5 For You are my hope; O LORD GOD, You are my confidence from my youth. 6By You I have been sustained from my birth; You are He who took me from my mother’s womb; my praise is continually of You. (Ps 71:5-6).
“Prayer of an Old Man for Deliverance,” as the NASB editors have titled this psalm, summarizes it well. To young ears maybe not so much, but in the hearing that comes from age, the picture is clear:
O God, You have taught me from my youth, and I still declare Your wondrous deeds. And even when I am old and gray, O God, do not forsake me, until I declare Your strength to this generation, Your power to all who are to come. (Ps 71:17–18).
The psalm writer—was it David, proficient as he was with the harp? (Ps 71:22)—is facing a crisis, age not excusing him from life’s harshness. Yet with a lifetime of trusting in God, he knows from experience that He will protect him. The first words that drip from his quill resonate a life of trust: “In You, O LORD, I have taken refuge” (Ps 71:1). He has in the past, and he continues into his present circumstance.
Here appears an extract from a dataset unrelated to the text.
10.32], [4.57, 7.54, 10.64], [1.52, 11.73, 11.39], [4.57, 10.7, 11.76], [1.52, 8.08, 12.54], [4.57, 7.0, 12.89], [1.52, 11.18, 13.66], [3.05, 9.97, 14.03], [0.0, 9.97, 14.03], [4.57, 8.76, 14.4], [1.52, 12.92, 15.18], [4.57, 11.86, 15.5], [1.52, 9.24, 16.31], [4.57, 8.17, 16.63], [1.52, 12.33, 17.42], [3.05, 11.12, 17.79], [0.0, 11.12, 17.79], [4.57, 9.91, 18.16], [1.52, 7.36, 18.94], [4.57, 13.01, 19.26], [1.52, 10.39, 20.07], [4.57, 9.32, 20.39], [1.59, 6.77, 21.22], [2.93, 12.25, 21.53], [6.02, 12.33, 21.58], [4.48, 11.12, 21.87], [1.58, 8.32, 23.05], [4.63, 7.38, 22.91], [1.28, 11.68, 23.85], [4.44, 10.44, 24.02], [2.1, 8.03, 25.37], [3.66, 6.8, 25.73], [0.67, 6.73, 25.81], [3.97, 11.81, 25.8], [2.2, 3.65, 47.9], [0.67, 2.69, 48.4], [0.68, 1.68, 46.63], [2.2, 5.03, 46.61], [2.2, 3.92, 44.98], [0.68, 2.77, 45.0], [0.67, 1.68, 43.38], [2.2, 5.01, 43.38], [2.2, 3.92, 41.77], [0.67, 2.78, 41.77], [0.67, 1.68, 40.16], [2.2, 5.01, 40.16], [2.2, 3.92, 38.54], [0.67, 2.78, 38.54], [0.67, 1.68, 36.93], [2.2, 5.01, 36.93], [2.2, 3.92, 35.32], [0.67, 2.78, 35.32], [0.67, 1.68, 33.71], [2.2, 5.01, 33.71], [2.2, 3.92, 32.1], [0.67, 2.78, 32.1], [0.67, 1.69, 30.49], [2.19, 5.0, 30.47], [2.19, 3.9, 28.86], [0.68, 2.74, 28.86], [0.66, 1.74, 27.18], [2.19, 4.83, 27.16], [2.2, 8.13, 47.9], [0.67, 7.17, 48.4], [0.68, 6.16, 46.63], [2.2, 9.5, 46.61], [2.2, 8.4, 44.98], [0.68, 7.25, 45.0], [0.67, 6.16, 43.38], [2.2, 9.49, 43.38], [2.2, 8.4, 41.77], [0.67, 7.25, 41.77], [0.67, 6.16, 40.16], [2.2, 9.49, 40.16], [2.2, 8.4, 38.54], [0.67, 7.25, 38.54], [0.67, 6.16, 36.93], [2.2, 9.49, 36.93], [2.2, 8.4, 35.32], [0.67, 7.25, 35.32], [0.67, 6.16, 33.71], [2.2, 9.49, 33.71], [2.2, 8.4, 32.08], [0.67, 7.25, 32.08], [0.68, 6.15, 30.46], [2.2, 9.48, 30.46], [2.18, 8.36, 28.84], [0.67, 7.2, 28.81], [0.69, 6.03, 27.14], [2.23, 9.52, 27.17], [2.2, 12.61, 47.9], [0.67, 11.64, 48.4], [0.68, 10.63, 46.63], [2.2, 0.55, 46.61], [2.2, 12.87, 44.98], [0.68, 11.72, 45.0], [0.67, 10.64, 43.38], [2.2, 0.54, 43.38], [2.2, 12.87, 41.77], [0.67, 11.73, 41.77], [0.67, 10.64, 40.16], [2.2, 0.54, 40.16], [2.2, 12.87, 38.54], [0.67, 11.73, 38.54], [0.67, 10.64, 36.93], [2.2, 0.54, 36.93], [2.2, 12.87, 35.32], [0.67, 11.73, 35.32], [0.67, 10.64, 33.71], [2.2, 0.54, 33.71], [2.2, 12.87, 32.09], [0.67, 11.73, 32.1], [0.68, 10.63, 30.49], [2.2, 0.56, 30.48], [2.22, 12.95, 28.83], [0.7, 11.81, 28.87], [0.7, 10.44, 27.59], [2.18, 0.62, 27.08], [5.24, 3.65, 47.9], [3.72, 2.69, 48.4], [3.72, 1.68, 46.63], [5.25, 5.03, 46.61], [5.25, 3.92, 44.98], [3.72, 2.77, 45.0], [3.72, 1.68, 43.38], [5.24, 5.01, 43.38], [5.24, 3.92, 41.77], [3.72, 2.78, 41.77], [3.72, 1.68, 40.16], [5.24, 5.01, 40.16], [5.24, 3.92, 38.54], [3.72, 2.78, 38.54], [3.72, 1.68, 36.93], [5.24, 5.01, 36.93], [5.24, 3.92, 35.32], [3.72, 2.78, 35.32], [3.72, 1.68, 33.71], [5.24, 5.01, 33.71], [5.24, 3.93, 32.11], [3.72, 2.78, 32.12], [3.73, 1.68, 30.54], [5.25, 5.01, 30.5], [5.25, 3.91, 28.92], [3.72, 2.78, 28.94], [3.73, 1.54, 27.51], [5.22, 4.91, 27.27], [5.24, 8.13, 47.9], [3.72, 7.17, 48.4], [3.72, 6.16, 46.63], [5.25, 9.5, 46.61], [5.25, 8.4, 44.98], [3.72, 7.25, 45.0], [3.72, 6.16, 43.38], [5.24, 9.49, 43.38], [5.24, 8.4, 41.77], [3.72, 7.25, 41.77], [3.72, 6.16, 40.16], [5.24, 9.49, 40.16], [5.24, 8.4, 38.54], [3.72, 7.25, 38.54], [3.72, 6.16, 36.93], [5.24, 9.49, 36.93], [5.24, 8.4, 35.32], [3.72, 7.25, 35.32], [3.72, 6.16, 33.71], [5.24, 9.49, 33.71], [5.24, 8.39, 32.1], [3.72, 7.25, 32.07], [3.71, 6.14, 30.44], [5.24, 9.48, 30.49], [5.24, 8.34, 28.92], [3.7, 7.2, 28.77], [3.67, 6.05, 27.04], [5.21, 9.55, 27.37], [5.24, 12.61, 47.9], [3.72, 11.64, 48.4], [3.72, 10.63, 46.63], [5.25, 0.55, 46.61], [5.25, 12.87, 44.98], [3.72, 11.72, 45.0], [3.72, 10.64, 43.38], [5.24, 0.54, 43.38], [5.24, 12.87, 41.77], [3.72, 11.73, 41.77], [3.72, 10.64, 40.16], [5.24, 0.54, 40.16], [5.24, 12.87, 38.54], [3.72, 11.73, 38.54], [3.72, 10.64, 36.93], [5.24, 0.54, 36.93], [5.24, 12.87, 35.32], [3.72, 11.73, 35.32], [3.72, 10.64, 33.71], [5.24, 0.54, 33.71], [5.24, 12.87, 32.09], [3.72, 11.73, 32.11], [3.71, 10.65, 30.51], [5.25, 0.54, 30.48], [5.23, 12.89, 28.84], [3.71, 11.75, 28.9], [3.71, 10.64, 27.39], [5.29, 0.59, 27.18]], "largest_force_eV_per_A": 0.076}, "notes_on_the_results": {"warnings": ["The joined cell has rearranged, moving an atom of Zn in BaZnOS by 2.8 Å, and another search could end elsewhere.", "The crystals have begun to react or mix, and the values include that. These atoms have lost at least half of their shortest bonds to their own crystal, and are bonded to the other: 1 Zn of BaZnOS (from O to B) and 2 O of BaZnOS (from Zn to P)."]}, "run_times": ["structure search with the learned potential PET-MAD and D3 (248 atoms): 1,136 s on 16 vCPUs (AMD EPYC).", "r²SCAN+rVV10 potentials and edges of a bulk crystal in our DFT code, 2 runs (2 to 8 atoms): 6 to 7 s each on 16 vCPUs (Intel Xeon).", "HSE06 band edges of a bulk crystal in our DFT code, 2 runs (2 to 8 atoms): 7 to 10 s each on 16 vCPUs (AMD EPYC, Intel Xeon).", "r²SCAN+rVV10 relaxation of a slab in our DFT code, 7 runs (80 to 248 atoms): 36 to 1,114 s each on 16 vCPUs (AMD EPYC, Intel Xeon).", "r²SCAN+rVV10 single point of a slab in our DFT code, 7 runs (80 to 248 atoms): 37 to 232 s each on 16 vCPUs (AMD EPYC)."]}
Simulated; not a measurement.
{"formula": "Pd(IO3)2", "space_group": "Pbca", "property": "point defect", "of": {"defect": "interstitial Pd"}, "method": {"name": "r²SCAN+rVV10 supercell at one k-point, searched from several starting structures in PBEsol, corrected for its size, and set against HSE06's band edges", "program": "VASP 6.6.1, with our DFT code for the band edges and the permittivity, and pydefect 0.10.1 for the correction"}, "notes": ["Charges from +4 to −2 were calculated, in a supercell of 144 atoms whose images lie 11.9 Å apart. There, at one mean-value k-point, away from Γ, VASP relaxed 14 defect structures with PBEsol, and then, with r²SCAN+rVV10, the best at each charge that the defect held. A relaxation stops, often at its first step in the second functional, once it is predicted to gain under 4 meV more in the first or 8 meV in the second, and that gain is counted. One that runs out of steps may have up to 50 meV left. The size correction (after Kumagai and Oba) uses a static permittivity of 8.5 to 9.7 by axis.", "By these energies the crystal can't form from I₂ and O₂ at 1000 K and 1 bar (−1.06 eV for I and −1.10 eV for O), so, of the growths that its competing phases allow, the one that needs the least of those gases is taken, whether or not it is the best. These energies put the crystal 7 meV per atom above its competing phases of other formulas, which is within the functional's error, so it is taken as level with them, which narrows the chemical potentials' range or fixes them. From its element at 0 K, whatever else that would form, it costs 0.90 eV less.", "Where Pd has a partly filled d or f shell, its levels are less sure, since r²SCAN misplaces such a shell.", "The remaining notes are on the crystal's structure and ground state.", "In our tests on compounds of Rh, Ir, Pd, Pt or Au with oxygen or a halogen, the gap in r²SCAN+rVV10 was typically 30 to 50% narrower than HSE06's, which may itself be too wide."], "caution": "Some of these results are doubtful; see the notes after them.", "structure": {"cell": {"a": 5.858, "b": 5.947, "c": 14.876}, "sites": [["Pd", "4a", 0, 0, 0], ["I", "8c", 0.0355, 0.076, 0.3482], ["O", "8c", 0.1178, 0.6764, 0.6054], ["O", "8c", 0.1849, -0.0138, 0.4495], ["O", "8c", 0.2429, 0.7216, 0.2853]], "relaxed_in": "r²SCAN+rVV10", "starting_structure": "a measured one from the Crystallography Open Database"}, "values": {"host_band_gap_eV": 2.85, "stable_charges": [2, 1, 0, -1], "transition_levels": [{"charges": "+2/+1", "above_valence_band_eV": 0.7, "below_conduction_band_eV": 2.15}, {"charges": "+1/0", "above_valence_band_eV": 1.61, "below_conduction_band_eV": 1.24}, {"charges": "0/-1", "above_valence_band_eV": 2.29, "below_conduction_band_eV": 0.56}], "formation_energy_with_fermi_level_at_valence_band_top_eV": {"+2": 0.6, "+1": 1.3, "0": 2.91, "-1": 5.2}, "formation_energy_with_fermi_level_in_mid_gap_eV": 2.73, "growth_for_these_energies": {"chemical_potentials_from_elements_at_0_K_eV": {"Pd": -0.91}, "in_equilibrium_with": ["the phases into which the crystal would decompose, in its place", "solid I₂O₅ from the Materials Project", "solid PdO from the Materials Project", "solid Pd₂O₃ from OQMD"]}, "unpaired_electrons": {"+2": 0, "+1": 1, "0": 0, "-1": 1}, "capture_of_a_carrier": {"charge_before": 0, "captures": "hole", "zero_phonon_line_eV": 1.61, "relaxation_energy_eV": 0.71, "mean_phonon_energy_meV": 29, "huang_rhys_factor": 24.3, "classical_barrier_to_nonradiative_capture_eV": 0.29, "emission_peak_if_radiative_eV": 0.9, "emission_width_at_300_K_eV": 0.47}}, "ground_state": {"method": "r²SCAN+rVV10", "program": "our DFT code", "energy_above_hull_meV_per_atom": 7, "magnetic_order": "none"}, "notes_on_the_results": {"notes": ["Aligned by the mean electrostatic potential, HSE06's valence-band top lies 0.93 eV below r²SCAN+rVV10's, and its conduction-band bottom 0.60 eV above r²SCAN+rVV10's, whose gap is 1.33 eV with the supercell's settings. These values leave out spin–orbit coupling, which narrows the ground state's gap by 0.04 eV. Unless it is said below, a deep level stays put while those edges move, so its depth changes by that edge's shift.", "At a charge of +2, it has 3 O at 2.00 to 2.14 Å. At a charge of +1, with one unpaired electron and 64% of the atoms' spin on one Pd, it has 4 O at 2.10 to 2.52 Å. At a charge of 0, it has 3 O at 2.14 to 2.47 Å and 1 I at 2.54 Å. At a charge of −1, with one unpaired electron and 40% of the atoms' spin on one Pd, it has 3 O at 2.13 to 2.46 Å and 1 I at 2.54 Å.", "At a charge of 0 the defect can capture a hole from the valence-band top, which frees 1.61 eV. The atoms then move, by 7.7 amu^½ Å in mass-weighted distance, and give 0.71 eV to phonons, so the emission peaks at 0.90 eV. Of that relaxation, 0.12 eV is the correction for the cell's size, mostly for the ions' polarisation beyond it. The motion and its forces are only those within the cell. By the forces that set off that motion, the phonons' mean energy is 29 meV, and so the Huang–Rhys factor is 24. That makes the band 0.34 eV wide at half its height in the cold, and 0.47 eV at 300 K. The two states' parabolas cross 0.29 eV up, which is the classical barrier to capture without light. Any error in HSE06's gap passes into these energies. Stiff modes rule the phonons' mean energy, so the Huang–Rhys factor is a lower bound. This isn't the light of a transition within Pd's own d or f shells, which wasn't calculated. In our tests in GaN, this method's emission peaks were 0.15 to 0.9 eV too low.", "With the Fermi level at the valence-band top, the formation energy is 9.08 eV at a charge of −2. By these runs that charge is never stable, and in a larger cell the defect may not keep it.", "The level (+2/+1) lies inside r²SCAN's own valence band, and would leave the gap if it moved with that edge to HSE06's. The level (0/−1) lies inside r²SCAN's own conduction band, and would leave the gap if it moved with that edge to HSE06's. Each charge's spin was chosen at a k-point that splits degenerate levels, and in PBEsol unless another came close there, so a higher one may be the true one. Only its likeliest places were calculated, so a lower one may have been missed. Only the nearest neighbours are listed, so longer bonds may be left out. In such a compound of Pd, HSE06's gap may be too wide as well as too narrow, and the levels' depths err with it. The edges' error also passes into the formation energies of charged states, and of those with a shallow or localised carrier."], "on_the_method": {"known_error": "This sort of defect wasn't checked systematically, but donors' levels deeper than 0.1 eV were 0.4 eV from measured ones on average, and anion vacancies' 0.6 eV; formation energies were 0.5 eV off for Schottky and Frenkel pairs, nearly all in halides, and a like calculation of neutral oxygen vacancies was 0.8 eV off."}}, "run_times": {"this_property": ["Our DFT code, r²SCAN single point (36 atoms, 18 k-points): 19 s on 4 vCPUs (AMD EPYC).", "Our DFT code, r²SCAN single point (36 atoms, 80 k-points): 33 s on 16 vCPUs (Intel Xeon).", "Our DFT code, r²SCAN single point with band energies, 3 runs (36 atoms, 18 k-points): from 10 s (bands at 10 k-points) to 27 s (bands at 50 k-points) on 16 vCPUs, summing to 51 s.", "Our DFT code, HSE06 single point with band energies (36 atoms, 36 k-points, bands at 4 k-points): 7.5 min on 32 vCPUs (Intel Xeon).", "Our DFT code, r²SCAN single point with band energies (36 atoms, 36 k-points, bands at 4 k-points): 29 s on 16 vCPUs (Intel Xeon).", "Our DFT code, r²SCAN DFPT Γ-point phonons, permittivity and Born charges with their ground state (36 atoms, 32 k-points, further k-points of its own for the field's response): 3.0 min on 16 vCPUs (AMD EPYC).", "pydefect, finite-size charge corrections, 17 runs: 2 to 3 s each on 4 vCPUs (AMD EPYC), summing to 50 s.", "Its runs, timed or not, include those on the perfect crystal, and any on an element, but not those behind its hull of competing phases."]}}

He has done as Paul in the NT instructs: “Let the word of Christ richly dwell within you …” (Col 3:16).
The Word “richly dwells” in us when we know the Word of God, believe it to be absolutely trustworthy and rest in it during all trials of life. It becomes a life habit. God in His Word has proven reliable, essential and indispensable. Learning from this, we can say God has sustained us from our birth – are we not here and reading these words at this very moment? Despite life circumstances, broken or disappointing relationships, physical difficulties and sickness, failures and sin, we have made it this far. If there is one thing faith teaches us over the years of walking with the Lord, it is that despite our fears and anxieties, He is the God of the ever-present now. And therein is our confidence.
Nothing can shake us: “For I am convinced that neither death, nor life, nor angels, nor principalities, nor things present, nor things to come, nor powers, nor height, nor depth, nor any other created thing, will be able to separate us from the love of God, which is in Christ Jesus our Lord” (Rom 8:38–39).
Because we are loved by God and we have hope in Him, then we can have confidence as we face life’s trials. Nothing can get to us, unless God in His divine sovereignty has allowed it to shape us for praising His Son.
Lord, not in fear or anxiety, I choose to walk in confidence, knowing that my trials give me opportunity to praise You before others for the hope You give me.